Airlines certainly are sick of the menace some people create and creating a no-fly list looks like the right way forward. Being at the risk of getting into a no-fly list should also serve as a deterrent for many. However, it will be a long fight before it becomes a reality. Even beyond deciding the parameters for such a list, which will be a long debate in itself, the final call will be taken by government bodies where it is likely to turn from an action for better aviation into a political debate because of the trigger for this action being a high profile MP.

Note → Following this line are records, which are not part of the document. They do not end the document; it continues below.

At the ML-r2SCAN+rVV10 level, InZn₂LiTe₄ in I-42m, #121 shows a cohesive energy including spin-orbit coupling of 2.67 eV/atom.
According to ML-r2SCAN meta-GGA, CaGd₂Si₂PtO₁₁ in P-1, #2 has a molecular-field ordering temperature of 10.7 K.
At the ML-r2SCAN meta-GGA level, IrInScO₆ in P-31c, #163 shows an A_U of 0.33.
At the ML-r2SCAN meta-GGA level, GaIrPd₂ in C2, #5 shows an interband ε_2 at 5 eV of 6.84.
According to ML-r2SCAN+rVV10 and r2SCAN, SrBaZnSb2 in Cmc21 has a polaron binding energy E_p (holes) of 11.5 meV.
At the ML-r2SCAN meta-GGA level, Mg4Ga2Sn3 in P-1 shows a lowest plasma frequency ω_p of 5.81 eV.
According to ML-r2SCAN+rVV10, MnPoH₅C₄Br₂ in I-4m2, #119 has a maximum magnetic moment on an individual atom of 4.2 μB.
At the ML-r2SCAN meta-GGA level, Ti₂Si in P4/mmm, #123 shows an interband ε_2 at 2 eV of 21.7.
According to ML-r2SCAN meta-GGA, Sc₅C₄N in Immm, #71 has a free-carrier plasma energy without interband screening of 3.13 eV.
At the ML-r2SCAN meta-GGA level, In₂SrAs₂O₇ in R32, #155 shows a m*_DOS (electrons) of 1.47 m0.
According to ML-r2SCAN+U shifted to the HSE06 gap, Fe₃B₄O₆F₆ in R3m, #160 has a Δn at 589 nm of 0.033.
At the ML-r2SCAN meta-GGA level, PdNiIn₆Hf₄ in Aem2, #39 shows a density of states at the Fermi level of 0.423 per eV per atom.
At the ML-r2SCAN meta-GGA level, Cr₂CaSrO₈ in Fmm2, #42 shows a predicted min. direct gap (incl. SOC) of 2.78 eV.
According to ML-r2SCAN+rVV10, Fe(110)/monoclinic tungsten trioxide-type WO₃(010) has a vertical distance across the interface of 1.15 Å.
According to ML-r2SCAN+rVV10, Ar(111) [Fm-3m] deposited on Mg₂Sn(110) [Fm-3m] has a dipole-induced potential shift at the interface of -0.31 eV.
At the ML-r2SCAN shifted to the HSE06 gap level, AlLuCs₂F₈ in P-1, #2 shows a refractive index extrapolated to infinite wavelength of 1.462.
At the ML-r2SCAN meta-GGA level, CaB12F12 in C2/c shows a reflectivity below the band gap of 0.0458.
At the ML-r2SCAN meta-GGA level, Ca2Cu12Ga5 in R-3m shows an interband ε_2 at 1.25 eV of 36.5.
At the ML-r2SCAN meta-GGA level, SrMgPtCo2 in Imm2 shows an elastic stiffness constant C11 of 128 GPa.
At the ML-r2SCAN shifted to the HSE06 gap level, Zn₃Am₃PuLi₂O₁₈ in P312, #149 shows an ordinary refractive index at 589 nm of 2.62.
At the ML-r2SCAN meta-GGA level, a (010)-oriented BiBa₂RbO₅ surface in Immm, #71 shows a predicted E_gap at the surface of 1.51 eV.
At the ML-r2SCAN meta-GGA level, Ca2Rh3ZnGa4 in P-4m2 shows an elastic stiffness constant C44 of 31.8 GPa.
According to ML-r2SCAN meta-GGA, V₂Ir₂C₃ in C2/m, #12 has a free-carrier plasma energy without interband screening of 3.90 eV.
According to ML-r2SCAN+rVV10 and r2SCAN, CsCaBr3 in Pnma has a highest LO frequency of the IR-active modes of 247 1/cm.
Crystal & Space group & Case & Functional & Result \\
\hline
Zr5ZnSb2 & I4/mcm, No. 140 & - & ML-r²SCAN & ΔEf -0.67 eV atom⁻¹ \\
Mg7PtV16O48 & P-1, No. 2 & at 300 K & ML-r²SCAN & lattice thermal conductivity without isotope scattering 2.80 W m⁻¹ K⁻¹ \\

Machine-learning estimates for known or invented materials (not calculations).

Ca₂Si₂GePPd₄ (P3m1, trigonal) | ML-DFT (r2SCAN) | real part of the relative permittivity at 633 nm: -5
Cs₆La₄YPuTe₁₂ (P4̄m2, tetragonal) | ML-r2SCAN+rVV10 | me* (DOS): 9 m0
Tl2AgTaSe4 (P21) | ML-r2SCAN+rVV10 | estimated direct band gap: 2.1 eV
Ti₄Mn₄GeC₇ (R3̄m, rhombohedral) | ML-DFT (r2SCAN) | saturation magnetic polarisation Js: 0.01 T
Mg₁₃Fe₆SbAu₁₄ (Pmmm, orthorhombic) | ML-DFT (r2SCAN) | electronic density of states at the Fermi level N(EF): 0.37 per eV per atom
Sc₃Hf₃NiTe₂ (P6̄2m, hexagonal) | ML-DFT (r2SCAN) | hyperbolic window width: 0.00 eV
Ni₃Co₇ (C2/m, monoclinic) | ML-DFT (r2SCAN) | maximum magnetic moment on an individual atom: 2.0 Bohr magnetons
Ag₉Sb₈PtRh (P4/nmm, tetragonal) | ML-DFT (r2SCAN) | imaginary dielectric function ε2 (interband only) at 3 eV: 11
ML-DFT (r2SCAN) predicts that a neutral Sn vacancy in LuIr3Sn2 (P6mm) (Sn-rich) has an E_form of 2.42 eV.
ML-DD-r²SCANH with spin-orbit coupling predicts that CsRbLa2Zn2Te6 (#164) has a predicted band-gap energy of 2.15 eV.
ML-DFT (r2SCAN) predicts that amorphous Sn40In30Zr30 oxide (remark: a learned potential made the glass) has a static dielectric constant ε0 of 17.2.
ML-DFT (r2SCAN) predicts that a Fe3RhAl4(103) slab (#139) has a work function φ of 4.35 eV.
ML-DFT (r2SCAN) predicts that ScGaSb2 (#194) has an electrical resistivity at 300 K of 41.9 μΩ-cm.
ML-r²SCAN+rVV10 predicts that Co(0001) on B-ended MgB2(0001) (aluminium diboride structure) (remark: this method failed a lab check) has a work of separation of 5.18 J/m2.
ML-r²SCAN+rVV10 gives the (010) surface plane of NaBiTi2O6 (bismuth sodium titanate) (#31) an E_vac − E_VBM of 6.57 eV.
ML-hybrid DFT (HSE06) gives BaSF (#129) a predicted band-gap energy of 2.88 eV.
ML-r²SCAN with HSE06's shift predicts that a-Nb0.44Ba0.32Y0.24OxNy (N/(N+O) = 0.45) (remark: a learned potential made the glass; this method failed a lab check) has a predicted Tauc band gap of 3.27 eV.
an ML model of the study of adsorption in HSE06+D4 (starting from r²SCAN's structures) predicts that a CsTi2SbO6(11-20) slab (#146) has a HSE06-D4 Ead of O of 1.85 eV.
ML-r²SCAN+rVV10 gives P213 CoSi(111) on Fd-3m LuRh2(110) (remark: this method failed a lab check) a work of separation of 4.44 J/m2.
ML-HSE06 with spin–orbit coupling gives the junction between ZnO and In0.375Al0.625N, pseudomorphic on GaN(10−10) (remark: this method failed a lab check) a band offset CBM(In0.375Al0.625N) − CBM(ZnO) of 0.00 eV.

# Output of a DFT surrogate for real and hypothetical materials

Compound; Space group; Case; Theory; Remark; Formation energy with Fermi level in mid gap [eV]
SnPt₂S₆; C2/m; Co substitutional on Sn (Co_Sn), in the growth regime where the defect forms most readily; ML-r2SCAN+rVV10 with HSE06 band edges; further charges may be stable; 0.68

Values estimated by a neural network for possibly hypothetical materials (not calculations)

crystal  symmetry  case  method  remark  result
Fr3MoF6  Fm-3m  (110) surface, from the bulk band edges  ML-r²SCAN+U  -  ionization potential 3.85 eV
Al2TaSbO8  Imm2, #44  -  ML-r²SCAN+rVV10  -  mean electron mass 0.92 electron masses
intermetallic CaGa2  P63/mmc, #194  (0001) surface  ML-r²SCAN+rVV10  -  work function 2.48 eV
Hf2GeO6  Pbcn, #60  -  ML-r2SCAN  -  electronic permittivity by r2SCAN 4.40
amorphous MgO–Al2O3–Ta2O5 (70.1 mol% MgO, 16.2 mol% Al2O3, 13.6 mol% Ta2O5)  -  -  an ML model of a learned potential  -  density 4.62 g/cm³
Ag3In/Ge(111) metal-semiconductor junction  -  -  ML-r²SCAN with HSE06 band edges  this method failed a lab check  electron barrier 0.69 eV
strontium calcium silicide SrCaSi  Pnma, #62  (100) surface, from the bulk band edges  ML-r2SCAN  -  ionization potential 2.24 eV
In(001) contact to monolayer h-BN  -  -  ML-r²SCAN+rVV10  -  unrelaxed work of separation 0.28 J/m²
amorphous Al2O3–SiO2–TiO2 (29 mol% Al2O3, 59.4 mol% SiO2, 11.6 mol% TiO2)  -  -  an ML model of a learned potential  -  density 2.52 g/cm³
Ni2Ru  P-3m1  (01-11) surface  ML-r2SCAN  -  work function 5.03 eV
europium orthotantalate (EuTaO4)  C2/c, #15  (110) surface, from the bulk band edges  ML-HSE06  -  ionization potential 6.47 eV
amorphous Ge28As18S29Te25  -  -  ML-r²SCAN+D3  a learned potential made the glass  formation energy -0.05 eV/atom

Implementation would also be a challenge. Plenty of incidents have been reported about individuals being caught in the system with US no-fly list because of their names matching people on the no fly list. This resulted in TSA introducing process for individuals affected by such situations. This problem scales up even further in India. A report by LiveMint quotes an airline official claiming that staff has been ordered to conduct hourly checks for any ticket booked under the name of MP in question. This works in case of high profile people on the list but how will the same be taken care of for others? Some of the IDs issued by government aren’t accepted by certain organisations, some others have been reported to be unreliable because of faulty processes, some haven’t been issued to all citizens and this weakens the possibility of a single baseline for the system.

We need a solution to improve the flying experience and make the life better for airline employees but that won’t be as easy as it appears to be. A lot of processes have to be taken care of before that.